Hug goes on to say that he is concerned about the NAACP's political activity. "This organization has become increasingly political in recent years ... and I would suspect much of its contributed funds are being used for political purposes."
Hug and Steffen have close ties to Ehrlich that have been scrutinized over recent months. Hug - who helped Ehrlich raise more than $10 million in the 2002 gubernatorial campaign - was appointed by the governor to the University System of Maryland Board of Regents. He announced his resignation from the board last week so he can help raise money again, complying with a new law banning political activities by board members.
Marcus S. Owens, an attorney for the NAACP, said the letters and other documents reveal widespread criticism the organization received from Republican politicians, raising questions about the audit's motivation.
"It's clear that the NAACP drew a lot of criticism and complaints from the Republican Party and many of the complaints don't have a lot of substance to them," he said. "The circumstances of the audit came just weeks before the election, and apparently ... they were triggered from members of the Republican Party at some level. It expresses some concern about the motivation and intention of the audit."
Matthew Crenson, chairman of the political science department at the Johns Hopkins University, said the letters point to Ehrlich's very conservative leanings in Congress and could hurt his opportunity to gain black votes in his quest for re-election.
"It's going to tell black voters something, that this is a guy who has a record that isn't exactly favorable to black organizations or civil rights organizations," Crenson said. "It could hurt him, although he probably isn't going to get a large percentage of the black vote this time, so he may not lose much by this.
I expect Mike Steele to be asked about this, and to back the governor when he should step away from him.
But then, maybe I'll be surprised.
Update: Oh Michael, will you ever disappoint
Meanwhile, Steele called the NAACP's release of the documents politically motivated.Let me explain this to you slowly: this is a character issue. Black, middle class supporters respect the NAACP and many are members.

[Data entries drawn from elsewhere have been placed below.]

Calculated properties

[r²SCAN (VASP)] O adsorbed on monolayer Tc on Ru(0001): O adatom adsorption energy (1/4 ML) = -3.72 eV, frequency of the oxygen vibration normal to the surface at 1/4 ML coverage = 518 1/cm
[r²SCAN (VASP, relaxed)] substitutional As on Si site 1 of plane 2, with 4 Si nearest neighbors, in sample 14 of an amorphous Ti0.50Si0.50 contact to Si: energy of segregation from the bulk = -0.6 eV, ΦBn shift = -0.078 eV, added volume ΔV from the dopant = 2.49 Å^3
[the mean of r²SCAN and BEEF-vdW] O adlayer formed by exposing a monolayer of Pd on Au(111) to 100 langmuir of O2 at 300 K: chemisorption energy of the last oxygen atoms added = -1.25 eV, average adsorption energy E_ads per oxygen adatom = -1.33 eV
[r²SCAN (VASP, on a learned potential's structure, coarse mesh)] Σ11(113) GB in Rh with interstitial H at site 1: segregation energy per point defect = -0.18 eV, grain-boundary energy γGB = 0.26 J m⁻²
[HSE06+SOC] arsenic incorporated in the film on the silicon site surrounded by 3 yttrium and 3 silicon atoms (site 3) in sample 4 of silicon contacted with amorphous Y0.33Si0.67: energy of segregation from the bulk = -1.35 eV, ΦBn shift = 0.142 eV
[r2SCAN] substitutional P on Si site 1 (2 Ge and 2 Si neighbors) in layer 3 of the a-Ti0.50(Si,Ge)0.50/Si0.5Ge0.5 interface (sample 2): added volume ΔV from the dopant = 0.440 Å^3, residual ΔE after dopant removal = 0.00067 eV, absolute residual volume change after dopant removal = 0.083 Å^3
[r²SCAN (VASP, on a learned potential's structure, mesh ang: 24)] Σ = 5 (310) grain boundary in iridium with a substitutional S solute occupying the roomy site: segregation energy per point defect = -2.19 eV
[HSE06+SOC] Si-site Ga at the junction of amorphous Ti0.50(Si,Ge)0.50 with Si0.5Ge0.5 (wide sample no. 7, plane 3, site no. 1, local environment: 3 Ge, 1 Si): energy of segregation from the bulk = -0.35 eV, ΦBn shift = 0.246 eV
[r²SCAN (VASP, relaxed)] Se substituting for Si in the film (site 6, 7 Ti and 2 Si neighbors) of the amorphous Ti0.50Si0.50/Si contact (wide sample 3): energy of segregation from the bulk = -1.22 eV, ΦBn shift = 0.038 eV, added volume ΔV from the dopant = 7.05 Å^3
[r²SCAN (VASP)] O adsorbed on monolayer Zn on Re(0001): O adatom adsorption energy (1/4 ML) = -2.26 eV, change in surface work function upon adsorption of 1/4 ML = 0.49 eV
[HSE06 (CP2K, on relaxed structures)] Si(+3)–O–Si(+3) pathway for silicon migration at the interface of (110)-oriented silicon with SiO2 (structural model B, across 27: Si–O–Si = 138°): formation energy E_f relative to the atom in bulk crystalline Si = 1.91 eV
[r²SCAN (our DFT code, free layers: 4, k points: 12, layers: 7)] O/Ti(0001) (ε = -3%): O adatom adsorption energy (1/4 ML) = -6.33 eV, change in surface work function upon adsorption of 1/4 ML = -0.31 eV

When you do not defend the group, it seems as if you are not willing to stand up for even the most basic principles that the black community holds dear. Not a good way to get votes from black voters. And that is the only way you win when 1/3rd of the state is black and white Republicans will abandon you.
"I hope everyone is understanding of their duties," he said. "We should leave the politics to the politicians, and the NAACP should stay true to working on issues of civil rights."
But Steele also expressed concern that the NAACP might be unfairly targeted. "I would be disappointed if it's a singling out of the NAACP over other organizations," he said.